Murray W. Hitzman is Director of iCRAG and a Science Foundation Ireland Research Professor. Murray has B.A. degrees in geology and anthropology from Dartmouth College (1976), an M.S. in geology from University of Washington (1978), and a Ph.D. in geology from Stanford University (1983). He worked in the petroleum and minerals industries from 1976 to 1993 primarily doing mineral exploration worldwide. Dr. Hitzman served in Washington, D.C. as a policy analyst in the U.S. Senate and the White House Office of Science and Technology Policy (1994-96). In 1996, he was named the Fogarty Professor in Economic Geology at the Colorado School of Mines (CSM) and served as head of the Department of Geology and Geological Engineering from 2002-07. His research in economic geology at CSM was focused on the Central African Copperbelt.
In 2016 he joined the U.S. Geological Survey as the Associate Director for Energy and Minerals. In 2018, he was appointed SFI Research Professor in the School of Earth Sciences and Director of iCRAG, based at University College Dublin.
Edmund Nickless (Chair, International Union of Geological Sciences, Councillor 2016-2020)

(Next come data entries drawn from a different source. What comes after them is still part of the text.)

| Crystal | Space group | Theory | Elastic tensor component C12 [GPa] |
|---|---|---|---|
| monoclinic C₁₂H₁₅NO₅S | #11 | ML-r2SCAN+rVV10 | 9 |
| trigonal AcMgPuO₆ | #149 | ML-r2SCAN+U | 98 |
| tetragonal Te₂VRh | #123 | ML-r²SCAN | 34 |
| rhombohedral Ir₃Sn₄ | #166 | ML-r²SCAN | 131 |
| rhombohedral Ba₄Al₈VZn₂Sn | #166 | ML-r²SCAN | 26 |
| trigonal Mg₂₇Zr₆Ti₃Cr₃Rh | #156 | ML-r²SCAN | 32 |
| tetragonal Tm₂Cd₂GaAgS₇ | #115 | ML-r²SCAN | 47 |
| orthorhombic H₂Gd(YO₃)₂Cl | #43 | ML-r²SCAN | 60 |
| Ta2MnV3 | R32 | ML-r²SCAN | 156 |
| cubic Ca₃Pt₄Sn₁₃ | #223 | ML-r²SCAN | 54 |
| Ca2Fe3Sn3Te8 | P42/mnm | ML-r2SCAN+rVV10 | 31 |
| La2SiO5 | Cmc21 | ML-r²SCAN | 73 |
| triclinic PrTm₃Hf₁₂N₁₂O₁₂ | #2 | ML-r²SCAN | 131 |
| TlFeF4 | C2/c | ML-r2SCAN+U | 27 |
| Pd4Ge3Sn | Pm | ML-r²SCAN | 114 |
| InSbH6 | P63mc | ML-r²SCAN | 8 |
| tetragonal V₃PdIn | #107 | ML-r²SCAN | 100 |
| orthorhombic Ba₃NiAs₄ | #71 | ML-r2SCAN+rVV10 | 27 |
| Ga2BaO(BO3)2 | R32 | ML-r2SCAN+U | 86 |
| tetragonal TbCu₂Si₂ | #139 | ML-r²SCAN | 57 |
| Dy4Mn2V3Si8Ni2Rh5 | Pm | ML-r²SCAN | 93 |
| cubic CaPrGa₃O₇ | #216 | ML-r²SCAN | 116 |
| Ta2MoPd | P4mm | ML-r²SCAN | 181 |
| orthorhombic LaRuNi | #62 | ML-r²SCAN | 94 |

Within ML-DFT-r2SCAN, AgCu on amorphous ZrO2 (remark: a learned potential made the glass) is found to have an unrelaxed work of adhesion of 0.70 J m-2.
Pt3Ag deposited on amorphous ZrO2 was studied in ML-DFT-r2SCAN (remark: a learned potential made the glass), where its unrelaxed work of adhesion equals 1.21 J m-2.
Ti3Pb deposited on amorphous HfO2 was studied in ML-DFT-r2SCAN (remark: a learned potential made the glass), where its unrelaxed work of adhesion equals 2.26 J m-2.
Within ML-DFT-r2SCAN, Mn3W deposited on amorphous ZrO2 (remark: a learned potential made the glass) is found to have an unrelaxed work of adhesion of 3.02 J m-2.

Edmund is a geologist by training and has worked extensively on assessment of industrial mineral resources. From 1997 until his retirement in September 2015 he was Executive Secretary of The Geological Society of London. Previous to that, he held senior posts within the British Geological Survey, the then Science and Technology Secretariat of the Cabinet Office where he was environmental adviser, and the Natural Environment Research Council where he was responsible for research grants, training awards and UK participation in international programmes, principally the Ocean Drilling Program and its successors. Since 2013, he has chaired a group on behalf of IUGS promoting a new initiative, Resourcing Future Generations. He is a Fellow of the Geological Society of London, a Fellow of the Geological Society of America, a Chartered Scientist, Chartered Geologist and European Geologist.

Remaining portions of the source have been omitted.